MILAN, Ohio—Robert Wheeler is the great-great grandnephew of Thomas Edison, one of the most prolific American inventors who ever lived.

  • The Thomas A. Edison Birthplace Museum in Milan, Ohio is a treasure trove of artifacts from a man considered one of the world's greatest inventors
  • While Edison is most known for his electric light, he's also the driving force behind the phonograph and motion picture camera
  • The Thomas A. Edison Birthplace Museum is located at 9 North Edison Drive in Milan

Wheeler has run The Thomas A. Edison Birthplace Museum in Milan for decades— a place where the inventor spent his early years as the youngest of seven children in the 1840s and 1850s.

Edison had an immense backyard with, at the time, the second largest wheat shipping port in the country, helping to inspire his imagination.

However, Wheeler says Edison was a curious and precocious child, who at an early age had trouble in school, and also developed hearing loss in both ears. 

“He had gone to school for three months, and his teacher, Reverend Engle, out of Michigan said, you are stupid and cannot learn. And we went home and told his mom. She was furious. She went up and told Reverend Engle off and said my boy is smart and I will teach him. He later said, she was the making of me,” said Wheeler. 

Despite moving away from home at age 16, Edison was a relentless learner, and began making things himself.
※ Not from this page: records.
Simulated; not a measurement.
{"formula": "Cs2NiWS4", "space_group": "Fddd", "property": "Bader charges", "method": {"name": "r²SCAN+rVV10, with Bader's analysis of the density", "program": "our DFT code", "known_error": "In our tests on over 100 crystals, our DFT code's and VASP's mean charges of an element differed by 0.01 e in the median, and by about 0.3 e at most, in perchlorates, where our DFT code's match a calculation with all the electrons."}, "notes": ["A Bader charge is not an oxidation state: in a salt it's usually smaller, and in an alloy it also counts how the atoms share the space.", "Our own script averages the atoms' charges, and gives any maximum of the density on a bond between two like atoms of a non-metal or metalloid to those atoms.", "The values leave out spin–orbit coupling."], "caution": "The crystal's structure or ground state is in some doubt; see the notes after the results.", "values": {"mean_charges_e": {"Cs": 0.82, "Ni": 0.36, "W": 1.62, "S": -0.91}, "mean_basin_volumes_Å3": {"Cs": 37.1, "Ni": 13.0, "W": 15.4, "S": 31.2}}, "structure": {"origin_choice": 2, "cell": {"a": 5.351, "b": 14.077, "c": 24.135}, "sites": [["Cs", "16g", 0.125, 0.125, 0.3011], ["Ni", "8a", 0.125, 0.125, 0.125], ["W", "8b", 0.125, 0.125, 0.625], ["S", "32h", 0.1239, 0.2835, 0.8233]], "relaxed_in": "r²SCAN+rVV10", "starting_structure": "a calculated one from the Alexandria database"}, "ground_state": {"method": "r²SCAN+rVV10", "program": "our DFT code", "energy_above_hull_meV_per_atom": 0, "magnetic_order": "none"}, "notes_on_the_results": {"notes": ["The remaining notes are on the crystal's structure and ground state.", "At its size, the gap in r²SCAN+rVV10 is typically 20 to 40% too narrow, by our tests, and can be under half the real one."]}, "run_times": {"this_property": ["Our DFT code, r²SCAN+rVV10 single point with Bader charges (16 atoms, 80 k-points): 67 s on 4 vCPUs (Intel Xeon)."]}}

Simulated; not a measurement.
{"formula": "Y11Co4Zn9", "space_group": "Cmmm", "property": "magnetic ground state among collinear orders", "method": {"name": "r²SCAN", "program": "dft", "known_error": "On metals of V to Ni other than oxides and halides in our tests, it told rightly whether a magnet has a net moment or is an antiferromagnet in 82 of 96, made strong magnets' net moments 14% too large on average, and gave moments to 13 of 22 that have no magnetic order. Its competing phases and elements may have used any of our builds. Put on one zero, their energies agreed within 0.13 meV per atom in nine of ten, but about one magnetic run in fifty ended in another state."}, "notes": ["The moments are spins alone, and a site's is that within a sphere whose radius is about 0.4 of its atom's shortest bond.", "A label such as Y1 counts that element's sites, in the structure's order.", "The polarisation is averaged over about 0.1 eV.", "Moments that are too large can reverse the polarisation's sign, as they do in iron.", "r²SCAN puts the magnetic metals Cr, Fe and Co too low in energy beside many of their compounds, so one that has been made can seem unstable, most of all where that element is among its competing phases.", "In our tests r²SCAN made most magnetic metals' net moments too large, a few by over half. A weak moment can be several times too large, and even a large one may not be real."], "caution": "Some of these results are doubtful; see the notes after them.", "values": {"magnetic_order": "ferromagnetic", "kind_of_order_is_decided_in_this_method": true, "net_moment_μB_per_formula_unit": 1.49, "magnetisation_T": 0.034, "site_moments_μB": {"Y1": -0.08, "Y2": -0.14, "Y3": -0.05, "Y4": -0.14, "Y5": -0.12, "Co": 1.38, "Zn1": -0.03, "Zn2": -0.03, "Zn3": -0.04}, "spin_polarisation_at_fermi_level_percent": 6, "list_of_orders": [{"order": "parallel spins", "energy_meV_per_magnetic_atom": 0}, {"order": "spins opposed in none of the Co–Co pairs at 3.58 Å, none at 3.72 Å, none at 3.78 Å and all at 7.26 Å", "energy_meV_per_magnetic_atom": 1.9}, {"order": "spins opposed in none of the Co–Co pairs at 3.58 Å, none at 3.72 Å, none at 3.78 Å and half at 7.26 Å", "energy_meV_per_magnetic_atom": 7.1}, {"order": "spins opposed in none of the Co–Co pairs at 3.58 Å, all at 3.72 Å, none at 3.78 Å and all at 7.26 Å", "energy_meV_per_magnetic_atom": 35}, {"order": "spins opposed in all of the Co–Co pairs at 3.58 Å, none at 3.72 Å, none at 3.78 Å and all at 7.26 Å", "energy_meV_per_magnetic_atom": 125}]}, "structure": {"cell": {"a": 13.742, "b": 20.59, "c": 3.583}, "sites": [["Y", "2a", 0, 0, 0], ["Y", "4g", 0.2865, 0, 0], ["Y", "4i", 0, 0.1684, 0], ["Y", "4i", 0, 0.3619, 0], ["Y", "8p", 0.2494, 0.1672, 0], ["Co", "8q", 0.1374, 0.4096, 0.5], ["Zn", "2c", 0.5, 0, 0.5], ["Zn", "8q", 0.1056, 0.2631, 0.5], ["Zn", "8q", 0.14, 0.0739, 0.5]], "relaxed_in": "r²SCAN", "starting_structure": "a calculated one from the Alexandria database"}, "ground_state": {"method": "r²SCAN", "program": "dft", "energy_above_hull_meV_per_atom": 42}, "notes_on_the_results": {"notes": ["By their coarse meshes of k-points, the list's energies can be several meV off.", "This is the lowest state found from 19 collinear starts. The list's distances and energies, per Co, are from rougher runs with fewer k-points, on the structure relaxed from parallel spins. With the full k-points, and relaxed only where that promised a gain, the best other state lies 5.5 meV per Co higher. The list leaves out further states, from +39 up."]}}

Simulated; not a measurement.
{"material": "amorphous Fe₆₀P₂₅Ni₁₅", "nominal_atomic_percent": {"Fe": 60.0, "Ni": 15.0, "P": 25.0}, "how_its_cells_were_made": "The learned potential PET-OMat-S 1.0 cooled 4 melts of about 100 atoms (starting temperature 1400 to 1600 K) at 16 to 17 K/ps, with its pressure corrected to DFT's, to 45% of their starting temperature, and then to 300 K in a few ps. VASP, in r²SCAN at one k-point, with collinear spin from a ferromagnetic start, then relaxed each glass's atoms and volume at 0 K. So fast a quench leaves more disorder than a real glass has, and the composition may really crystallise or unmix.", "cell": "Number 1 of 4. One cell's values scatter about the glass's.", "atoms_in_the_cell": {"Fe": 59, "Ni": 15, "P": 24}, "structure": {"method": "A learned potential's quench, relaxed in r²SCAN by VASP.", "cubic_cell_side_angstrom": 10.44, "positions_angstrom": {"Fe": [[2.21, 8.73, 4.38], [6.08, 8.41, 3.17], [10.35, 2.83, 0.37], [10.18, 7.0, 0.62], [6.38, 6.63, 6.68], [0.34, 10.34, 4.04], [6.08, 9.33, 6.07], [4.45, 4.69, 5.28], [5.34, 1.56, 6.46], [2.22, 5.96, 1.82], [9.93, 4.79, 7.59], [0.82, 7.72, 2.7], [9.22, 1.87, 4.42], [3.01, 1.81, 1.76], [5.37, 4.06, 7.46], [7.52, 5.06, 8.23], [3.35, 0.2, 10.26], [8.32, 9.75, 4.16], [3.09, 1.12, 4.14], [2.28, 0.69, 7.97], [3.27, 4.56, 8.72], [2.45, 2.57, 10.04], [5.21, 6.19, 9.01], [0.02, 4.02, 5.3], [9.9, 4.92, 1.87], [4.39, 7.37, 5.05], [3.53, 7.83, 2.52], [5.17, 2.19, 0.46], [4.84, 10.37, 8.25], [1.23, 3.17, 8.19], [3.3, 3.81, 3.14], [0.24, 9.32, 10.34], [1.26, 4.96, 10.15], [7.79, 3.72, 0.49], [7.46, 6.28, 10.39], [9.58, 0.21, 6.35], [5.27, 6.45, 1.36], [6.73, 8.31, 8.62], [7.36, 10.05, 1.98], [4.74, 10.35, 1.83], [9.19, 7.23, 8.73], [10.4, 8.1, 5.21], [0.45, 9.04, 7.8], [4.57, 8.13, 7.52], [7.78, 2.84, 6.7], [3.69, 10.01, 6.06], [8.49, 4.37, 3.87], [6.2, 10.44, 10.19], [1.94, 10.04, 2.18], [8.43, 8.51, 6.76], [8.3, 1.14, 10.43], [5.75, 0.48, 4.13], [8.73, 6.04, 5.81], [6.45, 2.31, 8.86], [0.95, 2.24, 3.23], [8.87, 2.9, 8.88], [2.19, 8.23, 0.5], [1.28, 7.06, 8.98], [3.85, 4.34, 0.68]], "Ni": [[8.71, 7.14, 3.22], [9.88, 0.7, 1.91], [7.34, 0.34, 7.72], [6.99, 1.9, 2.15], [5.76, 4.18, 2.39], [6.53, 2.84, 4.48], [1.19, 1.75, 5.79], [2.16, 5.99, 4.36], [2.3, 7.65, 6.6], [3.27, 2.85, 6.69], [4.51, 8.42, 10.08], [1.95, 5.12, 6.72], [6.42, 6.0, 4.0], [8.34, 8.71, 0.14], [10.4, 0.98, 8.83]], "P": [[6.32, 8.32, 0.81], [6.84, 4.59, 5.73], [4.13, 2.12, 8.6], [9.94, 2.46, 6.93], [0.31, 6.74, 6.93], [1.7, 3.76, 1.61], [4.22, 9.43, 3.93], [7.39, 7.78, 4.9], [4.94, 2.21, 2.99], [9.49, 8.99, 2.09], [1.4, 10.02, 6.02], [9.41, 5.02, 9.86], [10.4, 5.9, 3.96], [2.74, 8.97, 8.65], [2.21, 3.58, 4.97], [4.24, 5.78, 3.24], [5.86, 4.29, 9.96], [1.11, 0.91, 0.41], [7.47, 5.57, 2.06], [8.92, 9.72, 8.73], [9.03, 2.69, 2.26], [3.95, 6.05, 7.0], [7.41, 0.94, 5.55], [3.29, 6.4, 10.25]]}}, "density": {"method": "The volume that VASP's r²SCAN gave after the learned potential's quench.", "known_error": "Against 31 measured amorphous metals it was 3% high on average, and its root-mean-square error in a change was 9%.", "g_per_cm3": 7.18}}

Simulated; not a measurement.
{"formula": "KNbO3", "space_group": "R3m", "property": "band gap", "method": {"name": "HSE06, without phonons or spin–orbit coupling, but for the values that name the coupling", "program": "dft", "known_error": "In our tests on 25 oxides of early transition metals to which it gave 2 to 4 eV, HSE06 missed the measured gap, mostly an edge of absorption, by 0.4 eV on average, and was usually too wide."}, "notes": ["HSE06's band edges were sought on its k-mesh, at points where the ground state's bands lie at or near their edges, and where its own levels pointed to a narrower gap. So a place that symmetry doesn't fix is usually taken from those bands, and is only rough.", "Coordinates of k are in the reciprocal axes of the conventional cell."], "structure": {"cell": {"a": 5.68, "c": 6.985}, "sites": [["K", "3a", 0, 0, 0], ["Nb", "3a", 0, 0, 0.4877], ["O", "9b", 0.1656, 0.8344, 0.3499]], "relaxed_in": "r²SCAN", "starting_structure": "a calculated one from the Materials Project"}, "values": {"band_gap_eV": 3.68, "gap_type": "indirect", "valence_top_at": "zone-boundary point k = (0, 0, 1.5)", "conduction_bottom_at": "Γ", "least_direct_gap_eV": 4.63, "least_direct_gap_at": "near k = (0.06, 0.06, 0)", "band_gap_with_spin_orbit_eV": 3.65}, "ground_state": {"method": "r²SCAN", "program": "dft", "energy_above_hull_meV_per_atom": 0, "band_gap_eV": 2.74, "magnetic_order": "none"}, "notes_on_the_results": {"notes": ["The gap with spin–orbit coupling is HSE06's, less the 0.03 eV that the coupling takes from the gap in r²SCAN on this structure."]}, "run_times": {"this_property": ["HSE06 single point with band energies (5 atoms, 128 k-points, bands at 1 k-point): 10 s on 16 vCPUs (AMD EPYC).", "r²SCAN+SOC single point with band energies (5 atoms, 128 k-points, with a search for the band edges over many further k-points): 15 s on 4 vCPUs (AMD EPYC).", "Together these used 3.7 vCPU-minutes.", "Of these, the runs added for a study of the band edges with spin–orbit coupling (methods run: r²SCAN+SOC) used 60 vCPU-seconds.", "A calculation may also rest on runs that weren't added for it."]}}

By the 1870s, he was living in New Jersey, where he developed the telegraph and founded the first industrial research lab.

And in 1879, Edison found a way to use Direct Current to produce a long-lasting light bulb.

At first, people were afraid of this suspicious and magic-like technology.

“People that can remember, the first incandescent bulb that was in their home and on the end of an extension cord. And how father would only use it for a short time at night and then put it back in the drawer,” said educator and historian Don Gfell.

Milan native and physics teacher Don Gfell says Edison has always been his hero.

And to the thousands of students he's taught over the years, the retired teacher and superintendent says these are the top five Edison inventions that paved the way for modern technology of the 20th and 21st centuries: 

“The stock ticker, the mimeograph, the phonograph, the electric light, the motion picture projector,” said Gfell.

Edison is also credited for inventing the carbon transmitter, a device that makes it possible to transmit voices at a higher volume. That technology is used in phones, radio and modern-day cell phones. 

“He named it Etheric force. And what this is, this is electric waves in free space. This is how all this modern gadgetry works,” says Gfell. 

At the time of Edison's death in 1931, he had complied a record 1,093 patents.

Many of his inventions and contributions to American society are on display at his birthplace Museum in Milan—which has been open to the public since 1947.

 

In 2010, Edison was even awarded a technical Grammy, and the Wheeler family had the chance to be there in person for the honor. 

The memory of Milan's native son is kept alive, whether it's businesses that bear his name, or a statue in front of the town hall.

The town recently celebrated the 35th anniversary of the dedication of the Young Edison statue. Fittingly, he is shown with his mom, who taught him to follow his dreams.

Wheeler says there's a lot that can be learned from his ancestor's life and he hopes Thomas Edison's birthplace continues to inspire almost 90 years after his death. 

“Be relentless, this is key to being successful in what you want to do,” said Wheeler. “And for the adults, we want them to learn how much impact you can have on somebody's life. Your belief in them will continue for their whole lifetime.”